During a report about this year’s college entrance exam, a bus carrying a banner that read, “63-day countdown to the 2008 Olympic Games” drove into the shot. As a result, websites and online forums were flooded with claims CCTV had created “false news.”
The station apologized for the mistake Tuesday on its website.
Unfortunately, the letter released at 4:01 pm was dated “June 9, 2008.”
The mistake was corrected 79 minutes later.
The news was compiled from video footage transmitted by local TV stations. The video with file image was from Jiangxi TV, CCTV said in a statement.
The station had been reporting on a new car parking scheme that day in Nanchang, capital of Jiangxi Province, but “because of bad weather and limited time … journalists asked the local traffic police department to provide some pictures,” it said.
Editors at Jiangxi TV and CCTV failed to notice the mistake, which resulted in the wrong image being aired in the news program, it said.
“The apology is acceptable.

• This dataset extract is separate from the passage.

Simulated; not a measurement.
{"formula": "LaMgSn2", "space_group": "I-42m", "property": "relaxed structure and formation energy", "method": {"name": "r²SCAN", "program": "dft", "known_error": "On alloys and other crystals with few anions or none in our tests, it missed measured formation enthalpies by 0.05 eV per atom and volumes by 1.5% on average. Its competing phases and elements may have used one too. Put on one zero, their energies agreed within 0.13 meV per atom in nine of ten, but about one magnetic run in fifty ended in another state."}, "notes": ["A learned potential took the relaxation's first steps, and DFT finished it. No distortion of lower symmetry was looked for, except any that an order of spins or orbitals brings, so the crystal may be unstable against one.", "The values with spin–orbit coupling rest on a further run, with no atom moved. All the others leave it out.", "The hull is built from a list of measured and predicted phases of these elements, in the same method. Most of those were relaxed by a learned potential and then loosely by DFT, which in a few left the potential's cell as it was.", "The states at the Fermi level are averaged over about 0.1 eV.", "A label such as La1 counts that element's sites, in the structure's order.", "The formation energy is relative to double hcp La, hcp Mg and grey Sn.", "r²SCAN puts grey tin, the reference for Sn, about 0.1 eV per atom too far below white tin, the metal (against the real difference in Mehl et al., arXiv:2010.07168). So a metal's formation energy can be about 0.1 eV too high for each Sn atom, as our fit to measured intermetallics also finds, with a wide scatter. That changes its energy above the hull only where elemental Sn is a competing phase."], "values": {"formation_energy_eV_per_atom": -0.626, "energy_above_hull_meV_per_atom": 11, "cohesive_energy_eV_per_atom": 3.67, "band_gap_eV": 0.0, "states_at_fermi_level_per_eV_per_atom": 0.16, "unenhanced_sommerfeld_coefficient_mJ_per_K2_per_mol_of_atoms": 0.39, "density_g_per_cm3": 6.05, "volume_Å3_per_atom": 27.47, "magnetic_order": "none", "formation_energy_with_spin_orbit_eV_per_atom": -0.628, "band_gap_with_spin_orbit_eV": 0.0, "states_at_fermi_level_with_spin_orbit_per_eV_per_atom": 0.16, "dimensions_of_bonding": 3, "is_polar": false, "nearest_neighbours_Å": {"Sn–Sn": 2.94, "Mg–Sn": 3.06, "La–Sn": 3.27}, "neighbours": {"La1": "8 Sn (4 at 3.28 and 4 at 3.46 Å) and 4 Mg at 3.65 Å", "La2": "8 Sn (2 at 3.27, 4 at 3.37 and 2 at 3.66 Å), 2 Mg at 3.59 Å and 1 La at 3.99 Å", "Mg": "6 Sn at 3.06 to 3.53 Å and 3 La (1 at 3.59 and 2 at 3.65 Å) [2 more Sn at 4.19 Å]", "Sn1": "3 Sn (1 at 2.94 and 2 at 3.22 Å), 2 Mg at 3.08 Å and 4 La (2 at 3.37 and 2 at 3.46 Å)", "Sn2": "4 Mg (2 at 3.06, 1 at 3.19 and 1 at 3.53 Å), 2 Sn at 3.22 Å and 4 La (1 at 3.27, 2 at 3.28 and 1 at 3.66 Å)"}, "shortest_distances_of_other_pairs_Å": {"Mg–Mg": 3.74}, "lowest_mixture_of_other_formulas": [{"formula": "La4Mg5Sn6", "space_group": "Cmc2_1", "share_of_atoms": 0.551, "formation_energy_eV_per_atom": -0.69, "structure_is_from": "Alexandria"}, {"formula": "La2Mg3Sn6", "space_group": "Cmcm", "share_of_atoms": 0.243, "formation_energy_eV_per_atom": -0.512, "structure_is_by_analogy": true}, {"formula": "La2Sn5", "space_group": "Cmmm", "share_of_atoms": 0.206, "formation_energy_eV_per_atom": -0.641, "structure_is_from": "the Materials Project"}], "energy_above_that_mixture_meV_per_atom": 11}, "structure": {"cell": {"a": 8.374, "c": 12.535}, "sites": [["La", "4d", 0, 0.5, 0.25], ["La", "4e", 0, 0, 0.159], ["Mg", "8i", 0.1648, 0.1648, 0.3996], ["Sn", "8f", 0.3247, 0, 0], ["Sn", "8i", 0.1914, 0.1914, 0.6529]], "relaxed_in": "r²SCAN", "before_relaxation": {"source": "a calculated one from the Open Quantum Materials Database", "space_group": "I-42m", "cell": {"a": 8.365, "c": 12.506}, "sites": [["La", "4d", 0, 0.5, 0.25], ["La", "4e", 0, 0, 0.1597], ["Mg", "8i", 0.165, 0.165, 0.3966], ["Sn", "8f", 0.3227, 0, 0], ["Sn", "8i", 0.1928, 0.1928, 0.6541]]}}, "notes_on_the_results": {"notes": ["Learned potentials relaxed some other structures of this formula and put them higher, and DFT didn't calculate them. The nearest is in space group I4_1/amd, and is estimated to lie about 85 meV per atom higher.", "The relaxed crystal is itself among the listed phases, one from OQMD.", "No moments survive from a start with parallel spins.", "It has no gap, as the valence and conduction bands overlap, by at least 0.46 eV.", "With spin–orbit coupling it has no gap, as the valence and conduction bands overlap by at least 0.53 eV. Without it there is none, as they overlap by at least 0.46 eV. The two overlaps come from different k-points, so a change in them needn't all be the coupling's."]}, "run_times": {"relaxation_and_ground_state": ["The learned potential PET-MAD, first guess at the structure, which DFT may not use (16 atoms): 14 s on 4 vCPUs (Intel Xeon).", "r²SCAN single point, 4 runs (16 atoms): from 17 s (75 k-points, light settings) to 48 s (200 k-points) on 4 vCPUs (AMD EPYC), summing to 2.1 min.", "r²SCAN relaxation (16 atoms, 5×5×5 k-mesh, 5 steps): 18 s on 16 vCPUs (AMD EPYC).", "r²SCAN single point with band energies, 3 runs (16 atoms, 5×5×5 k-mesh): from 18 s (bands at 25 k-points) to 46 s (bands at 165 k-points) on 16 vCPUs (AMD EPYC), summing to 83 s.", "r²SCAN single point with band energies (16 atoms, 5×5×5 k-mesh, bands at 10 k-points): 24 s on 4 vCPUs (AMD EPYC).", "r²SCAN single point with density of states (16 atoms, 75 k-points, 600-point k-mesh for the density of states): 19 s on 16 vCPUs (AMD EPYC).", "r²SCAN+SOC single point with density of states (16 atoms, 75 k-points, 600-point k-mesh for the density of states): 73 s on 16 vCPUs (AMD EPYC).", "r²SCAN+SOC single point with band energies (16 atoms, 75 k-points, bands at 12 k-points): 43 s on 16 vCPUs (AMD EPYC).", "Together these used 74 vCPU-minutes."]}}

I understand it’s not easy to work in TV. It’s not possible to avoid all mistakes, but what’s more important is to learn a lesson from it,” Chen Xuanfeng, an assistant to the director at Hunan TV, said.
Several online “experts” aired their views on what they thought had really happened.
“CCTV had foreseen this issue, so they prepared this letter one year ago,” a Web user said, without divulging its sources.
A person named Liang from CCTV’s news department told the Global Times that the company did not “copy and paste old letters,” but had made a genuine mistake.